__WORK ITEM__: According to the kung pao chicken recipe below, how long should the chicken sit in its marinade?

__EXTRACT PROVIDED__:
###
Kung Pao Chicken Recipe - Chinese Restaurant Quality image

Kung Pao Chicken exists both in traditional Chinese cuisine and on takeout menus. This easy, authentic Sichuan kung pao chicken recipe is the real thing.

Provided by Judy

Categories     Chicken and Poultry

Time 40m

Number Of Ingredients 21

1 teaspoon vegetable oil
1 cup raw peanuts ((shelled, with or without the skin))
Can also substitute roasted shelled peanuts and skip this step!
12 oz. 340g chicken breast, cut into 3/4" cubes
1 teaspoon vegetable oil
1 teaspoon cornstarch
1 teaspoon shaoxing wine
1/8 teaspoon salt
a pinch of ground white pepper
1 tablespoon light soy sauce
1/2 teaspoon dark soy sauce
1 tablespoon rice wine vinegar
1 teaspoon sugar
3 tablespoons water
1 teaspoon cornstarch
3 tablespoons oil
3 cloves garlic (, smashed and sliced)
2 thin slices ginger (, minced)
2 dried red chilies
1/2 teaspoon Sichuan peppercorn powder
6 scallions (, white portions only, cut into 3/4" pieces)

Steps:

  • Heat a teaspoon of oil in a wok over medium heat and add a cup of raw shelled peanuts. Stir constantly (or they'll burn) for 3 minutes. Turn off the heat and stir for another minute using the residual heat in the wok. Set aside to cool. They will turn crunchy once they're cooled completely. You can also skip this step and use already roasted shelled peanuts.
  • Marinate the chicken. Mix together the chicken with all the marinade ingredients in a bowl and set aside for 20 minutes.
  • Prepare the sauce. Mix together all the sauce ingredients in a medium bowl and set aside.
  • Heat 2 tablespoons oil in a wok over high heat. Sear the chicken, remove from the wok to a bowl, and set aside.
  • Turn the heat to low and add another tablespoon oil. Add the garlic, ginger, chilies, Sichuan peppercorn powder, and scallions. Cook for a minute or two until fragrant.
  • Add the chicken back to the pan and turn up the heat to high. Stir-fry for a minute and then use your finger to stir up your prepared sauce (the cornstarch will have settled to the bottom, so make sure it's well incorporated). Add the sauce to the wok and stir-fry for another minute. The sauce should thicken very quickly.
###
__DATA SUPPLIED__:
First-principles data

TiCuS2 [No. 31] was studied in r2SCAN+rVV10 (remark: the magnetic order is undecided), where its net moment equals 0.00 μB per atom.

Crystal, Symmetry, System, Functional, Remark, Highest zone-center phonon frequency [cm⁻¹], observed
MgZnO2, "P-6m2, hexagonal", [1-100] axis strained uniaxially by -1%, DFT-PBEsol, without LO-TO splitting, 514, -
Sr2CuO3, Immm, -, DFT-PBEsol, without LO-TO splitting, 529, -
SbIn, Pm-3m, on the lattice of RhIn, DFT-PBEsol, without LO-TO splitting, 235, unstrained SbIn (F-43m): highest zone-centre phonon 184.8 cm⁻¹
VWCS, "R3m, rhombohedral", -, PET-MAD-S 1.6 (machine-learned potential), without LO-TO splitting, 675, -
InGaAlP3, "P3m1, trigonal", -, GFN1-xTB (tight binding), without LO-TO splitting, 379, -
rock-salt SrS, -, -, DFT-PBEsol, without LO-TO splitting, 185, zone-centre TO phonon 194 cm⁻¹ (NaCl type)
Zr3MoAl2N2, "P3m1, trigonal", -, MACE-MPA-0 (machine-learned potential), without LO-TO splitting, 447, -
alpha-Ta2C, "P-3m1, trigonal", "-3.6% biaxial strain parallel to (0001), zero out-of-plane strain", DFT-PBEsol, without LO-TO splitting, 727, -
hcp Ag, "P63/mmc, hexagonal", [1-100] axis strained uniaxially by +3%, DFT-PBEsol, without LO-TO splitting, 178, -
D022 TiAl3, "I4/mmm, tetragonal", "(001) biaxial strain, ε = -0.75%", DFT-PBEsol, without LO-TO splitting, 361, -
rhombohedral Sb, "R-3m, rhombohedral", "+2% biaxial strain parallel to (0001), zero out-of-plane strain", SevenNet-0 (machine-learned potential), without LO-TO splitting, 131, "Sb (R-3m): highest zone-centre phonon 150 cm⁻¹ (at room temperature, by Raman spectroscopy, on crystalline antimony of 99.999% purity)"
w-BN, "P63mc, hexagonal", -, PET-OMat-S (machine-learned potential), without LO-TO splitting, 1111, "BN (hexagonal, AA' stacking, P63/mmc): highest zone-centre phonon 1366 cm⁻¹ (Raman spectroscopy)"
zinc-blende BeSe, F-43m, -, DFT (LDA), without LO-TO splitting, 520, "BeSe (F-43m): highest zone-centre phonon 501 cm⁻¹ (film, Raman scattering)"
In2GaAs2Sb, "I-4m2, tetragonal", -, MACE-MPA-0 (machine-learned potential), without LO-TO splitting, 215, -
cubic diamond (C), -, "+1.6% strain along the [001] axis, no transverse cell relaxation", RPBE, without LO-TO splitting, 1263, "unstrained C (diamond, Fd-3m): highest zone-centre phonon 1332 cm⁻¹ (single crystal, T2g, Raman)"
AlB2-type VB2, -, -, DFT-PBEsol, without LO-TO splitting, 945, -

- Rb2AgCl7 (space group C2/m), neutral vacancy on the silver sublattice, 40-atom simulation cell, with respect to the elemental phases: HSE06 (remark: doubtful: it includes the strain energy of another functional's geometry) formation energy 2.28 eV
###
__TASK SOLUTION__: 20 minutes.